By placing an American, an Irishman and an Englishman in chains in an airless cell in Beirut, the survival strategies they cling to go beyond initial sparring about colonialism, invasion and all the other indignities caused by organised religion to get to some sense of solidarity by default.
As with most of McGuinness' work, it's pretty much unbreakable, and Rachel O'Riordan's new production simply lets it speak for itself, as Adam, Edward and Michael move from fantasy Desert Island Discs to the 1977 Wimbledon Ladies Final to get them through their plight. The blacked-out stage curtain slams down to punctuate each scene on Gary McCann's tilted set, suggesting that any glimpse at other worlds is shut out come night time.

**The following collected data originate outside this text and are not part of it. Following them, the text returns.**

Machine-learning estimates, not calculations

With ML-predicted DFT (r2SCAN), we obtain for diffusion of Ge-site W via Ge vacancies in Ge (+2 charge state) a migration barrier of 1.54 eV.

With ML-predicted hybrid DFT (HSE06), we obtain for the (Zr$_\text{In}$–As$_\text{In}$) defect complex in InP (remark: shallow levels aren't counted) a double donor level (2+/+) above E$_v$ of 0.49 eV.

With estimated hybrid DFT (HSE06), we obtain for the (Si$_\text{Ga}$–Br$_\text{P}$) defect complex in GaP a binding energy of the complex (neutral defects, positive if bound) of 0.36 eV.

Calculations on the (H$_\text{i}$–Be$_\text{Sc}$) defect complex in C-type Sc$_2$O$_3$ with ML-estimated hybrid DFT (HSE06) yield a binding energy of the complex (neutral defects, positive if bound) of 5.45 eV.

Calculations on Ga$_\text{i}$ migration in TiSrO$_3$ in I4/mcm (tetragonal, +1 charge state) with ML-DFT (r2SCAN) yield a migration barrier of 0.91 eV.

With ML-estimated DFT (r2SCAN), we obtain for Pd$_\text{i}$ migration in BN in F$\bar{4}$3m (zinc-blende, neutral) a migration barrier of 1.31 eV.

With estimated hybrid DFT (HSE06), we obtain for the (Cu$_\text{i}$–V$_\text{O}$) defect complex in monoclinic HfO$_2$ (remark: shallow levels aren't counted) an acceptor level (0/-) below E$_c$ of 0.76 eV.

Calculations on the (N$_\text{i}$–V$_\text{Si}$) defect complex in Si with surrogate hybrid DFT (HSE06) yield a binding energy of the complex (neutral defects, positive if bound) of 2.83 eV.

With estimated hybrid DFT (HSE06), we obtain for the (N$_\text{i}$–F$_\text{i}$) defect complex in 4H-SiC (remark: shallow levels aren't counted) a double donor level (2+/+) above E$_v$ of 0.85 eV.

With estimated DFT (r2SCAN), we obtain for C migration by the interstitial mechanism in Si2N2O in Cmc21 (orthorhombic, charge -2) a migration barrier of 1.9 eV.

Calculations on the (In$_\text{Ga}$–Be$_\text{Ga}$) defect complex in GaAs with ML-predicted hybrid DFT (HSE06) yield a binding energy of the complex ((Be$_\text{Ga}$-In$_\text{Ga}$)′ formed from Be$_\text{Ga}$′ + In$_\text{Ga}^{×}$, positive if bound) of 0.02 eV.

With surrogate hybrid DFT (HSE06), we obtain for the (Fe$_\text{i}$–Te$_\text{O}$) defect complex in α-Al$_2$O$_3$ in R$\bar{3}$c a binding energy of the complex ((Te$_\text{O}$-Fe$_\text{i}$)$^{×}$ formed from Te$_\text{O}^{×}$ + Fe$_\text{i}^{×}$, positive if bound) of 0.49 eV.

With ML-predicted hybrid DFT (HSE06), we obtain for O on Si's site next to P on Si's site in alpha-quartz SiO2 in P3221 a binding energy of the complex ((O$_\text{Si}$-P$_\text{Si}$)$^{••}$ formed from O$_\text{Si}^{•}$ + P$_\text{Si}^{•}$, positive if bound) of -0.41 eV.

Calculations on the (Ti$_\text{In}$–Be$_\text{In}$) defect complex in bixbyite In$_2$O$_3$ in Ia$\bar{3}$ with ML-predicted hybrid DFT (HSE06) yield a binding energy of the complex (Fermi energy at the conduction band edge, positive if bound) of 0.48 eV.

Calculations on diffusion of Zn-site La via Zn vacancies in ZnS in F$\bar{4}$3m (zinc-blende, -1 charge state) with surrogate hybrid DFT (HSE06) yield a migration barrier of 1.8 eV.

Calculations on the (Si$_\text{Sn}$–C$_\text{O}$) defect complex in alpha-SnO in P4/nmm with ML-hybrid DFT (HSE06) yield a binding energy of the complex (Fermi energy at mid-gap, positive if bound) of 0.57 eV.

Calculations on the (Fe$_\text{i}$–Te$_\text{O}$) defect complex in ZrSiO$_4$ in I4$_1$/amd with ML-estimated hybrid DFT (HSE06) yield a binding energy of the complex ((Te$_\text{O}$-Fe$_\text{i}$)$^{•}$ formed from Te$_\text{O}^{×}$ + Fe$_\text{i}^{•}$, positive if bound) of 0.49 eV.

With ML-estimated hybrid DFT (HSE06), we obtain for Mo$_\text{i}$ migration in CdTe (+4 charge state) a migration barrier of 1.38 eV.

With estimated hybrid DFT (HSE06), we obtain for the (W$_\text{Al}$–Sc$_\text{Al}$) defect complex in AlN a binding energy of the complex (Fermi energy at mid-gap, positive if bound) of 0.13 eV.

With surrogate hybrid DFT (HSE06), we obtain for La on Y's site next to Si on Y's site in cubic Y2O3 in Ia-3 a binding energy of the complex (neutral defects, positive if bound) of 0.23 eV.

Calculations on S$_\text{i}$ migration in BeO in P6$_3$mc (wurtzite, -2 charge state) with ML-estimated DFT (r2SCAN) yield a migration barrier of 2.39 eV.

Calculations on Mo migration by the interstitial mechanism in Ga2O3 in C2/m (β-phase, charge 0) with ML-predicted DFT (r2SCAN) yield a migration barrier of 1.08 eV.

With estimated hybrid DFT (HSE06), we obtain for the (F$_\text{N}$–As$_\text{N}$) defect complex in GaN a binding energy of the complex (neutral defects, positive if bound) of 0.84 eV.

Calculations on the (Si$_\text{Hf}$–In$_\text{Zr}$) defect complex in ordered Hf$_{0.5}$Zr$_{0.5}$O$_2$ in Pc (alloy in an ordered configuration) with estimated hybrid DFT (HSE06) yield a binding energy of the complex ((In$_\text{Zr}$-Si$_\text{Hf}$)$^{×}$ formed from In$_\text{Zr}$′ + Si$_\text{Hf}^{•}$, positive if bound) of 0.44 eV.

When awake, there's a kind of madness inherent in the things the men cook up, which, as the trio question their own manhood, lean more to the homo-erotic fantasia of Kiss of the Spiderwoman than the angry hysteria of Midnight Express.
The interplay between Joseph Chance's laid-back Adam, Stephen Kennedy's bluff Edward and Robert Morgan's academic Michael borders on absurdly comic routines, as if they were merely finding common ground in some post-pub piece of male bonding. Yet when Edward is released, leaving Michael to survive alone, despite the sun that shines through the now open door and the sentiments expressed, this is no end of summer camp, but an experience that will mark them forever.